Tasks to perform
(a) Using the Dogs vs Cats notebook text below, explain in one or two sentences why the images are downsampled to 64x64 and not kept large.
(b) According to the Dogs vs Cats notebook text, which library are some layer classes and utilities to be imported from for convenience?

Excerpted text
==*==

Dogs vs Cats with Standard Learning

In this Notebook we're going to use standard learning to attempt to crack the Dogs vs Cats Kaggle competition.

We are going to downsample the images to 64x64; that's pretty small, but should be enough (I hope). Furthermore, large images means longer training time and I'm too impatient for that. ;)

Lets have plots appear inline:



In [1]:

    
%matplotlib inline

We're going to need os, numpy, matplotlib, skimage, theano and lasagne. We also want to import some layer classes and utilities from Lasagne for convenience.



In [2]:

    
import os, time, glob, tqdm
import numpy as np
from matplotlib import pyplot as plt
import torch, torch.nn as nn, torch.nn.functional as F
import torchvision
import skimage.transform, skimage.util
from skimage.util import montage
from sklearn.model_selection import StratifiedShuffleSplit
import cv2
from batchup import work_pool, data_source

import utils
import imagenet_classes

torch_device = torch.device('cuda:0')

==*==

Provided data
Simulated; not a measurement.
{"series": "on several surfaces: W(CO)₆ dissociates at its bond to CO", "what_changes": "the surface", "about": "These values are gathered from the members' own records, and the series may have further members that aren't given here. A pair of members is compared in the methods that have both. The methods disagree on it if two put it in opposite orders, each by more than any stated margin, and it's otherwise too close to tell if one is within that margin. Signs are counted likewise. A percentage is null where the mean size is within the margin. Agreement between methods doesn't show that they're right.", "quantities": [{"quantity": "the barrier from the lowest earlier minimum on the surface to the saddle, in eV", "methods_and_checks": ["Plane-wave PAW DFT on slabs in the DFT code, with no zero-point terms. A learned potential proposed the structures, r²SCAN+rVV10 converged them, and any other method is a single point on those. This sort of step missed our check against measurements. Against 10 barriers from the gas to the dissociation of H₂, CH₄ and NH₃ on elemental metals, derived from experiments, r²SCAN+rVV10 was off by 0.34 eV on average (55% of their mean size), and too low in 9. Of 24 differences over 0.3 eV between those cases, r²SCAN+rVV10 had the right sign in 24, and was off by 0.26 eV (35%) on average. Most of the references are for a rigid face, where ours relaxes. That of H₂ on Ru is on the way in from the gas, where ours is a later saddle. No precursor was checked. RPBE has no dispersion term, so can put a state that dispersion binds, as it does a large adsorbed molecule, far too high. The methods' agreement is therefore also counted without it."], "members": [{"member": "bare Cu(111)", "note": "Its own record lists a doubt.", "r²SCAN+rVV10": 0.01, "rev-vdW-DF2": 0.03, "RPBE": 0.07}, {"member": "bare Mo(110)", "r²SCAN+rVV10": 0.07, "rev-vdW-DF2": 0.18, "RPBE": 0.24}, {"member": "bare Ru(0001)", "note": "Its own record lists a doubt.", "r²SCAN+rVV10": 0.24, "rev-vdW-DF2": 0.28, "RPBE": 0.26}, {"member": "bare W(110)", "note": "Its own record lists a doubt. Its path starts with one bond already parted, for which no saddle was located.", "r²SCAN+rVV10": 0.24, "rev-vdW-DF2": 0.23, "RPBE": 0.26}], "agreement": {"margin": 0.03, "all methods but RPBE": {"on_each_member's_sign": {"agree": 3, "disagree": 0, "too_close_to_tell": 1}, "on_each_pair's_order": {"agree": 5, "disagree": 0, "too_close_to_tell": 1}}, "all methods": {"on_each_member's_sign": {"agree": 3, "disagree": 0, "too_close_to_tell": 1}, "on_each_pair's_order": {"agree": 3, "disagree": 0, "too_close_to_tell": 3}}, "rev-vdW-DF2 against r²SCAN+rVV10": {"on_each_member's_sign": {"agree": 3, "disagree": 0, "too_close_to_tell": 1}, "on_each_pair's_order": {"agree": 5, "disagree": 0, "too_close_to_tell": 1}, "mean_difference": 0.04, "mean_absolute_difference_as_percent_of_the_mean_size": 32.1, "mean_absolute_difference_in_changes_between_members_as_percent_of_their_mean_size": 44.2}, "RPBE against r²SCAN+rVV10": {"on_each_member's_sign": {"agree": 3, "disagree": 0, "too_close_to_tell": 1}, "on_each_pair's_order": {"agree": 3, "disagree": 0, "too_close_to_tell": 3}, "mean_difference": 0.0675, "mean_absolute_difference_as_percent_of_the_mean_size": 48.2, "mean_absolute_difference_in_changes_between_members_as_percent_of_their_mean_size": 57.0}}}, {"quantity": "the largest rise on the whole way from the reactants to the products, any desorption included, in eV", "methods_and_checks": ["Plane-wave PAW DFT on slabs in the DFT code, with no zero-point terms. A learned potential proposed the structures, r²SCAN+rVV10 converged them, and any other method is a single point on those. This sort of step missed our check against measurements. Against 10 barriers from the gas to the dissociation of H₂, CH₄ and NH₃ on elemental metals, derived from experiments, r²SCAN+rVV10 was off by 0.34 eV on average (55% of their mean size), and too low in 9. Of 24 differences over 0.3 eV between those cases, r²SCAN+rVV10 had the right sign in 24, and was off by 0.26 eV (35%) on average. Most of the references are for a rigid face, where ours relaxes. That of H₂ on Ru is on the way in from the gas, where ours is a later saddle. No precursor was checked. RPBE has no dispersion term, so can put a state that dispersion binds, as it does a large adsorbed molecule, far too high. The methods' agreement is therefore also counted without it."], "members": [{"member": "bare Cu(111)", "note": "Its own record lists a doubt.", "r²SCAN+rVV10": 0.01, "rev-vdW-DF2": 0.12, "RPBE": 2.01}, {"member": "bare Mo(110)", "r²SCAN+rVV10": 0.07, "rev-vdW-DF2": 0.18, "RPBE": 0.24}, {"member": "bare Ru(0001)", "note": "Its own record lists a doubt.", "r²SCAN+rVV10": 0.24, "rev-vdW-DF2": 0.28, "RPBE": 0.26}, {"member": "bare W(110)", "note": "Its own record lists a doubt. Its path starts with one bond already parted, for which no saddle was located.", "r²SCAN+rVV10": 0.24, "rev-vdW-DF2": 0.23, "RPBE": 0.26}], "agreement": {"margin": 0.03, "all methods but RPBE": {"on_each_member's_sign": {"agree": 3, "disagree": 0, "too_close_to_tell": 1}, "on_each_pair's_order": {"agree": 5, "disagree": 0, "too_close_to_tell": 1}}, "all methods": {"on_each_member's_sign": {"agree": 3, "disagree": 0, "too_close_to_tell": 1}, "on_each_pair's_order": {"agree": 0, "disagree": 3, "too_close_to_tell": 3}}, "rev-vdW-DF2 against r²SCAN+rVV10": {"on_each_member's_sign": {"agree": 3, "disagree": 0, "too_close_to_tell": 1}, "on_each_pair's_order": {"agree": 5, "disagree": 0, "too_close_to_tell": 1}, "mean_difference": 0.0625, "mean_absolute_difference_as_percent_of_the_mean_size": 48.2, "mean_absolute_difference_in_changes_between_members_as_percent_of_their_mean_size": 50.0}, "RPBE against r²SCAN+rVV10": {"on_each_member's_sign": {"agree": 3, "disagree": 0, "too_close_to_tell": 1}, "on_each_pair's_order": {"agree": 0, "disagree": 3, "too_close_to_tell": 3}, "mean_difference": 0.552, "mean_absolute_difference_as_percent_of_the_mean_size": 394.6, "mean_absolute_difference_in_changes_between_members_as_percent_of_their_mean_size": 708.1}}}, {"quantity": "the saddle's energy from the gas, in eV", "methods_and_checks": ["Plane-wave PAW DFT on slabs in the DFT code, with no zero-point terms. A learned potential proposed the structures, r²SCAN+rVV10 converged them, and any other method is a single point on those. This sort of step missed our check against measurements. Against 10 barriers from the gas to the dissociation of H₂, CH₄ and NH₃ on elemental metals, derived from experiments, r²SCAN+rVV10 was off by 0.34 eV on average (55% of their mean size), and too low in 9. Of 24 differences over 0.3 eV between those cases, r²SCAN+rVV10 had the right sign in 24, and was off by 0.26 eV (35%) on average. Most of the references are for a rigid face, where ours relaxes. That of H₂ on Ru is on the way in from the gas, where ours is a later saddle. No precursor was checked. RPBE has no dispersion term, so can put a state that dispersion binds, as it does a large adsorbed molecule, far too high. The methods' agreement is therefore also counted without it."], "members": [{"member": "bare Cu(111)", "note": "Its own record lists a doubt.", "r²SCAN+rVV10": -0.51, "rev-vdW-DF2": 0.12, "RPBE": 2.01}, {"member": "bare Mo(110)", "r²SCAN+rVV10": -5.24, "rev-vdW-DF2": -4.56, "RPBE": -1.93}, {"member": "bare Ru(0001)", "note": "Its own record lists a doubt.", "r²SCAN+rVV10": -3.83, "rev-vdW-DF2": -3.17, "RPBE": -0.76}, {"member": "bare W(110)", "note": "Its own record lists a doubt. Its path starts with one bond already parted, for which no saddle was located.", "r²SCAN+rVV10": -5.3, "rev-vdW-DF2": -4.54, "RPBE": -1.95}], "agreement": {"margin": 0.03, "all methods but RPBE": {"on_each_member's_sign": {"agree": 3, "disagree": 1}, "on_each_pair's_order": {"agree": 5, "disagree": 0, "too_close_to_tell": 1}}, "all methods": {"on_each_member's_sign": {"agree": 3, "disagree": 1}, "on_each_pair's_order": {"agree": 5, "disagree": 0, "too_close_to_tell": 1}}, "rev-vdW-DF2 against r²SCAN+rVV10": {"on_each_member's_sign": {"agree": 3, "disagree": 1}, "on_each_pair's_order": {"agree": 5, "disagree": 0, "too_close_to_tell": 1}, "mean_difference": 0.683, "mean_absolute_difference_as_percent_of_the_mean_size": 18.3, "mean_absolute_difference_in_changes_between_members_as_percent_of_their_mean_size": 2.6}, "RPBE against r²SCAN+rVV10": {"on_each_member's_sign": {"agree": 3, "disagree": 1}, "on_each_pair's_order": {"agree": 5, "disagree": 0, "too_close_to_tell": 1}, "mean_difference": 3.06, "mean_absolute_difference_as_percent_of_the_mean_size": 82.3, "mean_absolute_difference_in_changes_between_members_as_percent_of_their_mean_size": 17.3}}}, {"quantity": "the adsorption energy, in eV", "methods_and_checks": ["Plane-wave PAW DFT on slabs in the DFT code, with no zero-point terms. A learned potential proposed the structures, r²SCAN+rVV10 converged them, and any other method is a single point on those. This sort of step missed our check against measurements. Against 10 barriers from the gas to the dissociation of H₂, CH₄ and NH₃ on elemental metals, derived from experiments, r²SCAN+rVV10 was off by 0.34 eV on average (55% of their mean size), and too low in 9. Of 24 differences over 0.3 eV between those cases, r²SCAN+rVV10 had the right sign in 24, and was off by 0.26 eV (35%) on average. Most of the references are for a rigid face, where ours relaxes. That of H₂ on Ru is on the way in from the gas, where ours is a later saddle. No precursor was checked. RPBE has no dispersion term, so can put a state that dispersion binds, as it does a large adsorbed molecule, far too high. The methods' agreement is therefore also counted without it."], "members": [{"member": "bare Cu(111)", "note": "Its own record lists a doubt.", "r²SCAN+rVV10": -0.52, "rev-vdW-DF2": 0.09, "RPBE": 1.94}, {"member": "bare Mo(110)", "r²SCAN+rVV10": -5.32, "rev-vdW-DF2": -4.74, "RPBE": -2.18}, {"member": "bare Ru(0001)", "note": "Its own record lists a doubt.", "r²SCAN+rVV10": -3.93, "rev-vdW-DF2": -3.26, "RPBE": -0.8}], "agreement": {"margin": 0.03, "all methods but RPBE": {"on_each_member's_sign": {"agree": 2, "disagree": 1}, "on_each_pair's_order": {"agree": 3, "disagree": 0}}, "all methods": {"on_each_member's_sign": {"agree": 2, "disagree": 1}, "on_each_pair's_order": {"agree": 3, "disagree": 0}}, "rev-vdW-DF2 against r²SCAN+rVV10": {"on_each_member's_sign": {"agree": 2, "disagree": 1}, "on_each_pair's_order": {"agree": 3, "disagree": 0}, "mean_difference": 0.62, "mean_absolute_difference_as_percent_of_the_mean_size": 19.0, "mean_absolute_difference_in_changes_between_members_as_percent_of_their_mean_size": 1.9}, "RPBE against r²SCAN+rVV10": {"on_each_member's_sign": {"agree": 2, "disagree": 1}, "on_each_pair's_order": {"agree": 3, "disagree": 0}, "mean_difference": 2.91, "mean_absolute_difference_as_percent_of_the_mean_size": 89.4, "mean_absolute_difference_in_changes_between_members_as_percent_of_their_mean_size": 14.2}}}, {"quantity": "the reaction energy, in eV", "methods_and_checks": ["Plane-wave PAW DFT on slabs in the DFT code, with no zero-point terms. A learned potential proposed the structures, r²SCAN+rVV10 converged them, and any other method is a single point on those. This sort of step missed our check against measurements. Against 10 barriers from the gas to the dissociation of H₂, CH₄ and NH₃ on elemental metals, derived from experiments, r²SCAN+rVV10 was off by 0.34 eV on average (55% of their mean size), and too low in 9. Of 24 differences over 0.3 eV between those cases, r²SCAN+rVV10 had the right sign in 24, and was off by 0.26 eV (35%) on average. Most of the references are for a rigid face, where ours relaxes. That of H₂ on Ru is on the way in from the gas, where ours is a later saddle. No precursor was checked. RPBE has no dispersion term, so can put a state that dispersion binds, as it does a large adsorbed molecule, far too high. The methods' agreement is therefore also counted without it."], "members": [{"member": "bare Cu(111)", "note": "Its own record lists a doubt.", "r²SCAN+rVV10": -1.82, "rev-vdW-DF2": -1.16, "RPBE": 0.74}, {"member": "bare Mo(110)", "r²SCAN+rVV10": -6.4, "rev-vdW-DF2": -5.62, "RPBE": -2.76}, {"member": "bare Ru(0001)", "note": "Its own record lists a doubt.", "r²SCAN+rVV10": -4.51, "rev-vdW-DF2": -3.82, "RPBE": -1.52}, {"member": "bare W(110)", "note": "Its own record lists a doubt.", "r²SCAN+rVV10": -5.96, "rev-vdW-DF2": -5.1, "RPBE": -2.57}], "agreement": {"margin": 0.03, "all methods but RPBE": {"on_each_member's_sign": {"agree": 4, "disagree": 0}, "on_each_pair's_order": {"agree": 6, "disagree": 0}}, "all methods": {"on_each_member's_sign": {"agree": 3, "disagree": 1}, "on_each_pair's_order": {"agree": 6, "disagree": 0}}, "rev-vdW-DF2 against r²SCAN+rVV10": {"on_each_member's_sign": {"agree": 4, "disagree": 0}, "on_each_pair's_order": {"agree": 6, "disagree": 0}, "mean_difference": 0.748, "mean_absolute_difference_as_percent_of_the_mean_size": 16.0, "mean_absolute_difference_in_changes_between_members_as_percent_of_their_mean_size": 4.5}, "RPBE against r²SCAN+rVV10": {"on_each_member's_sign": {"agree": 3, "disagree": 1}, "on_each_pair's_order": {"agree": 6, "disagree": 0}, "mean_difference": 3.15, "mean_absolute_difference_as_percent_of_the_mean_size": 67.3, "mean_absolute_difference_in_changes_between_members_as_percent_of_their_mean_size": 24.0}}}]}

==*==

Responses by item number
(a) Large images mean longer training time, and the writer is too impatient for that. The writer also hopes that 64x64, though pretty small, should be enough.

(b) Lasagne